The government’s plan to develop 12 industrial clusters in 10 states is intended to give a new push to the manufacturing sector, which should play a better role in an aspirational economy like India’s. The 12 proposed industrial cities will be set up across six industrial corridors at a cost of over Rs 28,600 crore. These will be greenfield cities with integrated residential and commercial zones and an emphasis on sustainability. Both state governments and the private sector are expected to participate in the project. The states will make their contribution mainly in the form of land and the Centre will provide equity or debt. There is also room for foreign collaboration. The government hopes to attract an investment of Rs 1.5 lakh crore for the project. It has claimed that the project will create a million direct jobs and three million indirect jobs. Commerce and Industry Minister Piyush Goyal has called it a “golden quadrilateral” of industrial parks.
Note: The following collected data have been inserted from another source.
First-principles data

La4SiAsTe2 [P2/m]; r2SCAN+rVV10; elastic stiffness constant C44 50.8 GPa; elastic stiffness constant C55 50.9 GPa; elastic stiffness constant C66 37.8 GPa; elastic stiffness constant C15 -20.7 GPa; elastic stiffness constant C25 20.4 GPa; elastic stiffness constant C35 -0.2 GPa
Mg3(PO4)2·8H2O [C2/c]; r2SCAN+rVV10; elastic stiffness constant C44 13.5 GPa; elastic stiffness constant C55 41.6 GPa; elastic stiffness constant C66 13.6 GPa; elastic stiffness constant C15 -1.7 GPa; elastic stiffness constant C25 0.4 GPa; elastic stiffness constant C35 -18.6 GPa
RhPS [Pca21, orthorhombic]; r2SCAN; elastic stiffness constant C11 382 GPa; elastic stiffness constant C12 66.7 GPa; elastic stiffness constant C13 69.0 GPa; elastic stiffness constant C22 362 GPa; elastic stiffness constant C23 65.1 GPa; elastic stiffness constant C33 389 GPa
Ca2NiRhO6 [C2/m]; r2SCAN+U; elastic stiffness constant C46 -10.0 GPa
P2Se7 [P-1, triclinic]; r2SCAN+rVV10; elastic stiffness constant C24 4.6 GPa; elastic stiffness constant C25 -0.2 GPa; elastic stiffness constant C26 -2.8 GPa; elastic stiffness constant C34 -2.7 GPa; elastic stiffness constant C35 -7.1 GPa; elastic stiffness constant C36 1.2 GPa
CaMg5S6 [C2/m]; r2SCAN; elastic stiffness constant C11 146 GPa; elastic stiffness constant C12 41.0 GPa; elastic stiffness constant C13 40.1 GPa; elastic stiffness constant C22 144 GPa; elastic stiffness constant C23 39.5 GPa; elastic stiffness constant C33 147 GPa
intermetallic MnIr2Zn [Fm-3m, cubic]; r2SCAN; elastic stiffness constant C11 313 GPa; elastic stiffness constant C12 192 GPa; elastic stiffness constant C44 157 GPa
potassium lead oxide (KPbO2) [P-1, triclinic]; r2SCAN; elastic stiffness constant C45 0.0 GPa; elastic stiffness constant C46 -2.6 GPa; elastic stiffness constant C56 1.6 GPa
yttrium ruthenium iridium phosphide (YRuIrP2) [I-4m2, tetragonal]; r2SCAN; elastic stiffness constant C11 339 GPa; elastic stiffness constant C12 148 GPa; elastic stiffness constant C13 114 GPa; elastic stiffness constant C33 300 GPa; elastic stiffness constant C44 88.9 GPa; elastic stiffness constant C66 154 GPa
nickel manganese platinum oxide (Ni2MnPtO8) [P2/m, monoclinic]; r2SCAN+U; elastic stiffness constant C46 -14.1 GPa
lanthanum manganese iron oxide (La2MnFeO6) [P-1, triclinic]; r2SCAN+U; elastic stiffness constant C45 -11.7 GPa; elastic stiffness constant C46 1.5 GPa; elastic stiffness constant C56 1.6 GPa
C10H12MnN2O6 [C2/c, monoclinic]; r2SCAN+rVV10; elastic stiffness constant C46 0.6 GPa
NaCN phase III; r2SCAN; elastic stiffness constant C44 5.7 GPa; elastic stiffness constant C55 16.3 GPa; elastic stiffness constant C66 10.6 GPa
intermetallic YAgIn6 [Cmmm, orthorhombic]; r2SCAN (remark: elastically unstable); elastic stiffness constant C11 66.0 GPa; elastic stiffness constant C12 41.1 GPa; elastic stiffness constant C13 54.3 GPa; elastic stiffness constant C22 65.2 GPa; elastic stiffness constant C23 36.6 GPa; elastic stiffness constant C33 84.7 GPa
intermetallic NiZn13 [C2/m, monoclinic]; r2SCAN; elastic stiffness constant C11 167 GPa; elastic stiffness constant C12 82.5 GPa; elastic stiffness constant C13 67.6 GPa; elastic stiffness constant C22 146 GPa; elastic stiffness constant C23 77.6 GPa; elastic stiffness constant C33 154 GPa
titanium vanadium telluride (Ti2VTe6) [C2/m, monoclinic]; r2SCAN+rVV10; elastic stiffness constant C44 22.6 GPa; elastic stiffness constant C55 14.8 GPa; elastic stiffness constant C66 23.7 GPa; elastic stiffness constant C15 4.6 GPa; elastic stiffness constant C25 4.1 GPa; elastic stiffness constant C35 9.5 GPa
t-Se; r2SCAN+rVV10; elastic stiffness constant C11 22.8 GPa; elastic stiffness constant C12 7.9 GPa; elastic stiffness constant C13 21.2 GPa; elastic stiffness constant C33 90.3 GPa; elastic stiffness constant C44 23.0 GPa; elastic stiffness constant C14 8.8 GPa [experimental value: C11 18.7 GPa (hexagonal, single crystal, 300 K), C12 6.6 GPa (at room temperature, on a single crystal), C13 26.2 GPa (hexagonal, single crystal, 300 K), C33 74.1 GPa (hexagonal, single crystal, 300 K), C44 18.3 GPa (at room temperature, on a single crystal)]
intermetallic Sr3Zn9Al2 [Immm, orthorhombic]; r2SCAN; elastic stiffness constant C11 118 GPa; elastic stiffness constant C12 48.1 GPa; elastic stiffness constant C13 25.6 GPa; elastic stiffness constant C22 38.3 GPa; elastic stiffness constant C23 46.5 GPa; elastic stiffness constant C33 90.8 GPa
intermetallic NbFeCo [Imma, orthorhombic]; r2SCAN; elastic stiffness constant C11 250 GPa; elastic stiffness constant C12 103 GPa; elastic stiffness constant C13 139 GPa; elastic stiffness constant C22 323 GPa; elastic stiffness constant C23 145 GPa; elastic stiffness constant C33 308 GPa
FeNi3Pt [P-1]; r2SCAN; elastic stiffness constant C44 88.9 GPa; elastic stiffness constant C55 91.5 GPa; elastic stiffness constant C66 76.7 GPa; elastic stiffness constant C14 6.6 GPa; elastic stiffness constant C15 -0.2 GPa; elastic stiffness constant C16 30.8 GPa
shirokshinite (KNaMg2Si4O10F2); r2SCAN; elastic stiffness constant C11 251 GPa; elastic stiffness constant C12 92.7 GPa; elastic stiffness constant C13 15.9 GPa; elastic stiffness constant C22 257 GPa; elastic stiffness constant C23 19.5 GPa; elastic stiffness constant C33 68.8 GPa
intermetallic Pd4CuZn5 [P4/mmm, tetragonal]; r2SCAN; elastic stiffness constant C11 212 GPa; elastic stiffness constant C12 114 GPa; elastic stiffness constant C13 144 GPa; elastic stiffness constant C33 169 GPa; elastic stiffness constant C44 89.0 GPa; elastic stiffness constant C66 68.1 GPa
calcium yttrium chromium oxide (CaYCr2O8) [F222, orthorhombic]; r2SCAN+U; elastic stiffness constant C44 77.2 GPa; elastic stiffness constant C55 42.9 GPa; elastic stiffness constant C66 44.2 GPa
scandium hafnium telluride (Sc2HfTe4) [C2/m, monoclinic]; r2SCAN+rVV10; elastic stiffness constant C44 28.3 GPa; elastic stiffness constant C55 24.1 GPa; elastic stiffness constant C66 50.4 GPa; elastic stiffness constant C15 -3.6 GPa; elastic stiffness constant C25 3.3 GPa; elastic stiffness constant C35 8.6 GPa
alpha-PbO2-type ZnF2; r2SCAN; elastic stiffness constant C44 33.2 GPa; elastic stiffness constant C55 42.4 GPa; elastic stiffness constant C66 49.4 GPa
rubidium strontium chloride (RbSrCl3) [Pm-3m, cubic]; r2SCAN+rVV10; elastic stiffness constant C11 61.0 GPa; elastic stiffness constant C12 5.9 GPa; elastic stiffness constant C44 5.4 GPa
intermetallic Y2RhZn [P21/m, monoclinic]; r2SCAN; elastic stiffness constant C44 22.4 GPa; elastic stiffness constant C55 19.0 GPa; elastic stiffness constant C66 30.5 GPa; elastic stiffness constant C15 3.5 GPa; elastic stiffness constant C25 -0.3 GPa; elastic stiffness constant C35 3.6 GPa
manganese palladium oxide (Mn3PdO8) [R-3m, rhombohedral]; r2SCAN+U+rVV10; elastic stiffness constant C11 350 GPa; elastic stiffness constant C12 74.2 GPa; elastic stiffness constant C13 26.3 GPa; elastic stiffness constant C33 50.2 GPa; elastic stiffness constant C44 14.9 GPa; elastic stiffness constant C14 3.6 GPa
calcium magnesium antimonide (Ca3Mg2Sb4) [C2/m, monoclinic]; r2SCAN+rVV10; elastic stiffness constant C46 7.5 GPa
zirconium aluminum silicide (Zr4Al11Si) [Pmmm, orthorhombic]; r2SCAN; elastic stiffness constant C11 219 GPa; elastic stiffness constant C12 70.0 GPa; elastic stiffness constant C13 55.6 GPa; elastic stiffness constant C22 216 GPa; elastic stiffness constant C23 50.4 GPa; elastic stiffness constant C33 218 GPa
alpha-CaSiO3 [C2/c, monoclinic]; r2SCAN; elastic stiffness constant C11 137 GPa; elastic stiffness constant C12 44.7 GPa; elastic stiffness constant C13 71.1 GPa; elastic stiffness constant C22 135 GPa; elastic stiffness constant C23 72.6 GPa; elastic stiffness constant C33 170 GPa
copper zinc fluoride (CuZn2F8) [C2/m, monoclinic]; r2SCAN; elastic stiffness constant C11 141 GPa; elastic stiffness constant C12 38.5 GPa; elastic stiffness constant C13 55.8 GPa; elastic stiffness constant C22 202 GPa; elastic stiffness constant C23 54.3 GPa; elastic stiffness constant C33 98.9 GPa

A large scale initiative like this is needed at this stage of the economy, and the sites for the parks and industries have been well chosen. One aim is to improve the country’s positioning in the global value chains, and the project is expected to see development of industries like textiles, fabrication, electric vehicles, aero logistics, food processing and tourism, among others. It is hoped that they will be able to achieve an export target of Rs 2 trillion by 2030. Much thought and planning has gone into the initiative but its success depends on how well it is implemented. The plan invokes comparison with some ambitious plans like the Special Economic Zones (SEZ) project of 2005, the Make in India scheme of 2014, and the Smart Cities Mission of 2015.
The follow-up activities on these earlier plans did not match the initial enthusiasm and their performance has been below par. The SEZs in the country could never do what they did in China. Other programmes were also not able to achieve their full potential. The constraints and problems that they faced in implementation have to be studied and the lessons should guide action on the present programme. The size of the project, the availability of social and physical infrastructure, the ability and willingness of companies to invest, ease of land acquisition, rules on taxation and investment, and policy stability are all important matters which have a bearing on the success of the projects. All projects which are part of the initiative will need close scrutiny and follow-up to ensure that they don’t falter at the implementation stage.